Top of Selected passage

From   solafem7@yahoo.co.uk
To   statalist@hsphsun2.harvard.edu
Subject   Re: st: Not Quite Quadratic Regression
Date   Sat, 4 Aug 2012 11:36:38 +0000

Hi Shaul,
Could it be because of the type of data you are using? Probably you have one to be in real value form and the other in growth rate. Try to Log the data for the two variables and redo it to see what happen.
Sola
Sent from my BlackBerry wireless device from MTN

-----Original Message-----
From: "A. Shaul" <3c5171@gmail.com>
Sender: owner-statalist@hsphsun2.harvard.edu
Date: Sat, 4 Aug 2012 12:56:30 
To: <statalist@hsphsun2.harvard.edu>
Reply-To: statalist@hsphsun2.harvard.eduSubject: st: Not Quite Quadratic Regression

Hello Statalisters,

Theory predict an u-shaped relation between two variables, y and x.
When I perform a quadratic linear regression with a model like

     y = ax + bx^2 + constant + error,

the coefficients a and b are not significant. However, if I change the
exponent to something less than 2, e.g. 1.5, I obtain significance. In
other words a model like

     y = ax + bx^1.5 + constant + error,

yields significant estimates of a and b. The curvature is still quite
marked using the exponent of 1.5. I can even use an exponent of 1.1
and obtain significance and a nice shape. But I don't think I can
simply choose the exponent based on whatever yields significance. Or
can I? This is my question.

I have tried to run a non-linear regression where the exponent was a
free parameter. Although it tend to yield an exponent around 1 to 2,
everything turns out highly insignificant. If I plug the estimated
exponent into an OLS model, like the ones above, I get significance. I
have also tried to use splines as well as a piecewise constant
formulation. Again the results are less than ideal (although I get the
same overall picture).

The non-linearity is rather apparant in a scatterplot (although
extremely noisy), and the problem shows up when controlling for other
covariates where a simple graphical/nonparametric approach is
unfeasible.

Needless to say, I have been searching high and low for an answer
before posting here. This is my first message to Statalist (although I
am an avid reader of the archives). I hope my question is fine.

Bottom of Selected passage

Exercise objective:
Decide whether each of these statements agrees with the email exchange on quadratic regression, answering yes or no and quoting the words that settle it.
1. With the exponent set to 2, the coefficients a and b are significant.
2. An exponent of 1.1 also gives significance.
3. The writer of the original message has posted to Statalist before.

Top of Recorded data

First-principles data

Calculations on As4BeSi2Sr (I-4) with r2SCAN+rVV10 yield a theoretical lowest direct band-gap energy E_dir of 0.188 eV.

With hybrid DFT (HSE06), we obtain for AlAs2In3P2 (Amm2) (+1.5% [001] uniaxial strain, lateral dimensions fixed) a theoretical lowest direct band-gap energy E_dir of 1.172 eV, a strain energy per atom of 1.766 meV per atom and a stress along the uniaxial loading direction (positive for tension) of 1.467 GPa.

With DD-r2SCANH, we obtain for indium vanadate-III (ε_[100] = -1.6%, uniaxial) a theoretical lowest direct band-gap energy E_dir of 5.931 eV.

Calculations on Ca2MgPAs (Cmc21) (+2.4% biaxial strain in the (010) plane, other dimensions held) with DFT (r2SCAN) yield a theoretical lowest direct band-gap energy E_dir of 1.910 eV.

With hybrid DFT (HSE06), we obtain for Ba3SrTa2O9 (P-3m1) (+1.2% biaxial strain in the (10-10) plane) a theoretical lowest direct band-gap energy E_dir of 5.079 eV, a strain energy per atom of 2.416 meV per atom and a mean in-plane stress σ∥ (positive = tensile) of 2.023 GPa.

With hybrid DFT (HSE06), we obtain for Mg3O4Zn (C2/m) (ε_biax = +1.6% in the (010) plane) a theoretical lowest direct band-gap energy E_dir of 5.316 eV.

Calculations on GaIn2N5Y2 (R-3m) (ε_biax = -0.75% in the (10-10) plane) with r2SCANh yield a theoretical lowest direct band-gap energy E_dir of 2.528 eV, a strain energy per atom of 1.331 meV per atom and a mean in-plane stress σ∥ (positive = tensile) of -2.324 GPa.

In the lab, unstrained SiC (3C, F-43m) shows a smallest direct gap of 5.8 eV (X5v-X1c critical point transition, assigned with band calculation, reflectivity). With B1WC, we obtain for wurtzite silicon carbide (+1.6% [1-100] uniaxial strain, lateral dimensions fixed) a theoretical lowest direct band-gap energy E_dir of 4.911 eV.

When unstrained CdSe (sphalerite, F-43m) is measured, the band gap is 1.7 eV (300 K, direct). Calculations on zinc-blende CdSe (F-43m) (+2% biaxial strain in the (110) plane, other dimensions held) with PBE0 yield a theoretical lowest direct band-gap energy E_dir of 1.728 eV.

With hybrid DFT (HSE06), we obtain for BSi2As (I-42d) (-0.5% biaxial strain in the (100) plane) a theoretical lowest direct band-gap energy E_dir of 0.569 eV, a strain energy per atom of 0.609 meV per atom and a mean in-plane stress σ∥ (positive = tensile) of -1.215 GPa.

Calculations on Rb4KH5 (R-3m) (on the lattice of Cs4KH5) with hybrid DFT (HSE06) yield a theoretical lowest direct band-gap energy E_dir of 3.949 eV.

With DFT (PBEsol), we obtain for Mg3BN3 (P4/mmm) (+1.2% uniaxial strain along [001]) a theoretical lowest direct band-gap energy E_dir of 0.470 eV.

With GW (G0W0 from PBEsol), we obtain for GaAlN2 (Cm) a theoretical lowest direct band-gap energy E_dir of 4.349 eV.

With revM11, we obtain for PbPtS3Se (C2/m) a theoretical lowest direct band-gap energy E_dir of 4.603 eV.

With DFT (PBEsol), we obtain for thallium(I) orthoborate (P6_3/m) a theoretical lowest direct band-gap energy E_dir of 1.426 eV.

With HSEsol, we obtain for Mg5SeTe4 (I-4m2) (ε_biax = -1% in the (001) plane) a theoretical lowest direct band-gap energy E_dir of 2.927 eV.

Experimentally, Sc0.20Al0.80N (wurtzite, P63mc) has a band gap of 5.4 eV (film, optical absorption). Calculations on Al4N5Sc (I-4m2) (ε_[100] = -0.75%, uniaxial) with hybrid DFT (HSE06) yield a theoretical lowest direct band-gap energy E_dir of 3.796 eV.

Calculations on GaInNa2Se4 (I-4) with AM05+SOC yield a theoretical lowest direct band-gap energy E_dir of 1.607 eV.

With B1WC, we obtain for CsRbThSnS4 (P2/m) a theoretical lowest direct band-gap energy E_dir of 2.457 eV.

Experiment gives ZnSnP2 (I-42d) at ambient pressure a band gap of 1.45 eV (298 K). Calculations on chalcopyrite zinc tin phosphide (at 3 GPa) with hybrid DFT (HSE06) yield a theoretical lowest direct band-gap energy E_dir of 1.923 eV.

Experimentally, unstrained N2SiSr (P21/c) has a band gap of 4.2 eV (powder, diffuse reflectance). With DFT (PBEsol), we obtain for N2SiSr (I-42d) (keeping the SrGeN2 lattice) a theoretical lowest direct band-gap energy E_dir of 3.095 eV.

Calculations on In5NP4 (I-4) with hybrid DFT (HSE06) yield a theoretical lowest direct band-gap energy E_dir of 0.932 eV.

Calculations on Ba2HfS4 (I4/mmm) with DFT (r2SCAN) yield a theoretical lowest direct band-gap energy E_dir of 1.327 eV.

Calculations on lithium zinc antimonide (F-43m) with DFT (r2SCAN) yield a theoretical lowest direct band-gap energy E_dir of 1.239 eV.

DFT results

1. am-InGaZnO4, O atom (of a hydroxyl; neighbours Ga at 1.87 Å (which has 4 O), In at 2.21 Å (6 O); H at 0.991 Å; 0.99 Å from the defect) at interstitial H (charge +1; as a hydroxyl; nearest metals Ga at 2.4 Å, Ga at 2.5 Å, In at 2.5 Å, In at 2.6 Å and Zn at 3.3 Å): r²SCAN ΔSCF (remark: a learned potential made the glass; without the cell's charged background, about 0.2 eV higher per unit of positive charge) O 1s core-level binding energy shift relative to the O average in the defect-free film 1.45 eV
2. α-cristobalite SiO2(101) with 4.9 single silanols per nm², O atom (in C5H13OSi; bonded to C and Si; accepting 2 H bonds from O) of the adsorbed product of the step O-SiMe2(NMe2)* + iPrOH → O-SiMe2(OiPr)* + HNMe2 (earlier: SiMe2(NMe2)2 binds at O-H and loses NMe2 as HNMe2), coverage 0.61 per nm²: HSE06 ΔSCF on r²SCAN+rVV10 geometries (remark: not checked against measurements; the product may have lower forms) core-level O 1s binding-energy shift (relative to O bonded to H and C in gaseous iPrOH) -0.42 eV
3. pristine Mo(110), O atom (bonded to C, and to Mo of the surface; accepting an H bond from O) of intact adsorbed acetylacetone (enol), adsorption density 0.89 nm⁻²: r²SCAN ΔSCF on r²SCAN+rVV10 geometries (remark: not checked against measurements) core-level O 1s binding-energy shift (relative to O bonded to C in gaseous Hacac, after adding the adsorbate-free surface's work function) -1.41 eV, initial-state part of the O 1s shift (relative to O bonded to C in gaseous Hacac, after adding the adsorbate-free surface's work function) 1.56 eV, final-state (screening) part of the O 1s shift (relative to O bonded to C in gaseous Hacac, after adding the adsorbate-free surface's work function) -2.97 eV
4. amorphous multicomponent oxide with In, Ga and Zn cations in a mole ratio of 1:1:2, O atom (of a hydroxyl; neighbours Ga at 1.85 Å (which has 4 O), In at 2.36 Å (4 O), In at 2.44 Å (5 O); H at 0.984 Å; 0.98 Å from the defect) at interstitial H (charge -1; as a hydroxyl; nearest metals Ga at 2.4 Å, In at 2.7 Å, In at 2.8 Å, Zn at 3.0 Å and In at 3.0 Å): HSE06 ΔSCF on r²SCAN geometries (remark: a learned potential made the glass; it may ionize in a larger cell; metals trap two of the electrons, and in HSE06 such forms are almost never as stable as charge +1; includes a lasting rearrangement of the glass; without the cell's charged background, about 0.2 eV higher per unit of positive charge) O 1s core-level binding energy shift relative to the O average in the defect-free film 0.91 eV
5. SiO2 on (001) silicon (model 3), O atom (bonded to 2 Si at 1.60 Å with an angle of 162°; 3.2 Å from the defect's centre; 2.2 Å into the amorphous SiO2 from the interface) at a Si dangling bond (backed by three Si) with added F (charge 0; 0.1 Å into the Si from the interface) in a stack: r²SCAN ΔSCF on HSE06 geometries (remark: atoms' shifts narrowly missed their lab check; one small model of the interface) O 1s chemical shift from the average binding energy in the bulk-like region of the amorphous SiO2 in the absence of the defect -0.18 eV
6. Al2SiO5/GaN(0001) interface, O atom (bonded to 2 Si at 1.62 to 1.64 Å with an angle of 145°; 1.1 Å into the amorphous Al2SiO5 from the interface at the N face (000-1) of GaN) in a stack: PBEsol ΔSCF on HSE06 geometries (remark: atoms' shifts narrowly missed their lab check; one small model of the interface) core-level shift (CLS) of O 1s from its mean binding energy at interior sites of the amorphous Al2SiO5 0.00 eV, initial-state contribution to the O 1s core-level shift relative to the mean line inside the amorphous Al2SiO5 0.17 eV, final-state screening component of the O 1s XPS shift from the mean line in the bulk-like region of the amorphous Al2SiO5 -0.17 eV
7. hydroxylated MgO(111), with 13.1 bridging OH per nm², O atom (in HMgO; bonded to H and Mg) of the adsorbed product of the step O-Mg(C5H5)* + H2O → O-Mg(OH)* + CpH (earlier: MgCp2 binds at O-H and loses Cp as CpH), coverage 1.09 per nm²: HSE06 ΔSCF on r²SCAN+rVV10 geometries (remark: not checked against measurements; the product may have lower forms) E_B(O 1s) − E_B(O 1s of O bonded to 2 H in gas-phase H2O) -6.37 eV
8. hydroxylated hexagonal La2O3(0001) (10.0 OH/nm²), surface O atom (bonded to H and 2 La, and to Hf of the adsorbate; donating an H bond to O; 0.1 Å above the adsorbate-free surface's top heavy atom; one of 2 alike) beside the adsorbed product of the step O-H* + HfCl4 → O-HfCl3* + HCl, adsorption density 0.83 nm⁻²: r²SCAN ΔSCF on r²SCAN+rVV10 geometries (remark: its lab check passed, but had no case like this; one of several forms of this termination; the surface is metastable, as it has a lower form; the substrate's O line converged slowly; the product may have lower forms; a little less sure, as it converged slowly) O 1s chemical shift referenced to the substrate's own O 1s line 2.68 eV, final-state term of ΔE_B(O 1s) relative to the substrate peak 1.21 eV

Bottom of Recorded data

The completed task:
1. No: "the coefficients a and b are not significant".
2. Yes: "I can even use an exponent of 1.1 and obtain significance and a nice shape".
3. No: "This is my first message to Statalist".